In 1927, Ambedkar launched a satyagraha to assert the Dalit peoples’ rights to use water in public places. Mahad was chosen for the event due to the local support that Ambedkar enjoyed there. Surendranath Tipnis, president of the Mahad municipality, invited Ambedkar to hold a meeting there. On 20 March, Ambedkar drank water from the tank, followed by thousands of Dalits.
Ambedkar had planned a second conference in Mahad in December 1927 but faced legal obstacles due to a case filed by caste Hindus. On 25 December 1937, the Bombay High Court ruled that Dalits had the right to use water from the tank. On 19 March 1940, Ambedkar arranged a rally in Mahad to commemorate the Satyagraha as “Empowerment Day.”

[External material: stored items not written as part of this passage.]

Calculated properties

Formula; Space group; Case; Method; Remark; Result
Sr2CaP2O8; R-3m; -; G0W0+BSE; -; "binding energy Eb of the lowest-energy direct exciton 0.707 eV; first bright exciton energy EX 8.004 eV; index of refraction at 589 nm (excitons included) 1.736"
AgMnInTe3; P1; -; DFT (r2SCAN); -; largest local spin magnetic moment μ_spin 4.461 μB
SrPtZn; P4/nmm; (100) surface, d_slab = 8.7 Å; r2SCAN+SOC; -; calculated energy band gap 0.00 eV
Ge; P42/mnm; (100) surface, slab thickness 11.2 Å, H-passivated; hybrid DFT (HSE06); -; "calculated minimum direct band gap 2.349 eV; surface energy referenced to the bulk and molecular H2 0.260 J/m2"
In2NP; P3m1; neutral P vacancy (site 1 of 2), 32-atom cell, from the pure elements; hybrid DFT (HSE06); doubtful: it includes the strain energy of another functional's geometry; formation energy E_f 1.23 eV
CaHfS3; Pnma; (100) surface, d_slab = 10.4 Å; DFT (r2SCAN); -; electron affinity 4.22 eV
ordered Hg0.6Zn0.4Te; I-4m2; -; Stillinger-Weber (force field); -; min. optical phonon freq. at Γ (imag. as negative) 29.54 cm^-1
Ti4MnRh3; P4/mmm; (110) surface, d_slab = 10.5 Å; r2SCAN+rVV10; -; electronic density of states near the Fermi level (within about 0.2 eV) 0.786 states/eV per atom
Li2FeBr4; Cmmm; Bi dopant on a Fe site, 1 of 4 replaced; DFT (r2SCAN); -; "lattice constant a 7.808 Å; unit-cell edge length b 11.16 Å; c 3.866 Å; average distance from the dopant site to its 6 nearest neighbors 2.857 Å; lattice volume change on a per-atom basis 3.507 %"
WMo2O6; P42/mnm; (100) surface, d_slab = 4.9 Å; GAM; -; electronic density of states near the Fermi level (within about 0.2 eV) 0.549 states/eV per atom
MgSn2; R32; neutral Sn-site vacancy (next to 4 Mg and 8 Sn), 24-atom supercell, Sn-rich conditions; MS-PBEl; doubtful: it includes the strain energy of another functional's geometry; formation energy E_f 0.45 eV
PdNb2S6; C2/m; -; mBEEF; -; electronic density of states near the Fermi level (within about 0.4 eV) 0.117 states/eV per atom
SrGeV2O8; C2/m; (100) surface, d_slab = 8.4 Å; hybrid DFT (HSE06); -; calculated energy band gap 2.44 eV
Y3Sn7; Cmmm; -; OFR2; -; electronic density of states near the Fermi level (within about 0.4 eV) 0.408 states/eV per atom
Pt5PdCu4; P4/mmm; (110) surface, d_slab = 7.7 Å; HISS; doubtful; electronic density of states near the Fermi level (within about 0.2 eV) 0.384 states/eV per atom
Hf3Zr2S2Se8; Cm; -; r2SCAN+D3(BJ); -; mean interlayer distance 6.150 Å
ZrNiGe; Pnma; (010) surface, d_slab = 7.7 Å; OFR2; -; electronic density of states near the Fermi level (within about 0.2 eV) 0.836 states/eV per atom
SrPtIn4; Cmcm; (110) surface, d_slab = 4.4 Å; PET-OMat-S (machine-learned potential); -; E_surf 0.63 J/m2
Ca6HfSe5S3; Fmm2; -; PET-OMAD-S (machine-learned potential); -; "G_VRH 30.40 GPa; Young's modulus (Voigt–Reuss–Hill average) 75.24 GPa; ω_max(Γ) of the simulation cell 279.1 cm^-1; mixing energy relative to Ca6HfS8 and Ca6HfSe8 in the Fm-3m structure 8.014 meV atom⁻¹; VRH Poisson's ratio 0.237; polycrystalline longitudinal sound velocity 4.702 km/s"
Ge2Si7C; R3m; -; PET-OMAD-S (machine-learned potential); -; "stiffness matrix element C44 45.44 GPa; VRH Poisson's ratio 0.270; Vickers hardness (empirical model) 7.580 GPa; polycrystalline longitudinal sound velocity 7.063 km/s; polycrystalline transverse sound velocity 3.965 km/s; θD from elastic constants 497.6 K"
NbMo3S2Se6; P-6m2; Te substituting for Se (site 3 of 3), 1 in 18; rev-vdW-DF2; doubtful: it includes the strain energy of another functional's geometry; ΔE_sub 0.85 eV
TiMo3S6Se2; Pmm2; neutral Se-site vacancy, 48 atoms/cell; HSE12; -; electronic density of states near the Fermi level (within about 0.4 eV) 0.161 states/eV per atom
HfNbS2Te2; P2/m; -; rVV10; -; atomic volume 25.3 Å3/atom
Li2O; P42/mnm; (100) surface, d_slab = 10.7 Å; r2SCAN+D4; -; VBM depth below vacuum 3.34 eV
RbTlIn2I2Cl2; P2/m; -; hybrid DFT (HSE06); -; "G_VRH 5.64 GPa; Young's modulus (Voigt–Reuss–Hill average) 14.94 GPa; ω_max(Γ) of the simulation cell 96.74 cm^-1; VRH Poisson's ratio 0.325; polycrystalline longitudinal sound velocity 2.269 km/s; polycrystalline transverse sound velocity 1.156 km/s"
Heusler TiCo2Al; Fm-3m; Cu dopant on a Ti site, 12.5% Cu doping; DFT (r2SCAN); -; "electronic density of states near the Fermi level (within about 0.4 eV) 0.432 states/eV per atom; degree of spin polarisation around EF 35.90 %; total spin magnetic moment of the cell 10.84 μB; largest local spin magnetic moment μ_spin 1.105 μB"
ordered Mg0.5Hg0.25Zn0.25Se; I-42m; -; DFT (PBEsol); -; atomic volume 25.7 Å3/atom
NbCo5; Cmmm; -; DFT (r2SCAN); -; net magnetization 1.08 μ_B/atom
LaSb; P4/mmm; (110) surface, d_slab = 14.6 Å; DFT (r2SCAN); -; E_surf 0.71 J/m2
ordered InP0.8As0.2; I-4; (100) surface, d_slab = 9.3 Å; hybrid DFT (HSE06); -; calculated energy band gap 1.54 eV
AuAsTe; C2/m; (100) surface, d_slab = 11.8 Å; hybrid DFT (HSE06); -; electronic density of states near the Fermi level (within about 0.2 eV) 0.380 states/eV per atom
WMo2Se4Te2; Cm; two-dimensional structure, thickness of 2 layers; HSE06+D3(BJ); doubtful; VBM depth below vacuum 5.77 eV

Mahad satyagraha was a land mark event in more ways than one. It was of course a landmark event in the Dalit struggle for rights and dignity, but it has important consequences for the working-class movement as well. At the heart of the Mahad satyagraha lay a quest for equality against all forms of socio-economic discrimination and dehumanization. The Dalits were the laboring classes and their exclusion from access to water tanks was part of a larger social phenomenon of excluding the working people from access to resources.
In the context of the freedom struggle, the Mahad satyagraha a deep meaning. While the Gandhian Congress was using the satyagraha as a weapon of struggle against imperialism, Babasaheb turned it into a weapon against oppressors within the nation. To many upper castes, including a section of the nationalist leadership, this was a distraction and could disrupt the freedom struggle. For Ambedkar, and revolutionaries like Bhagat Singh, the struggle against internal oppression had to happen alongside with the fight against imperialism. Mahad satyagraha played an instrumental role in establishing this “peoples’ democratic” approach.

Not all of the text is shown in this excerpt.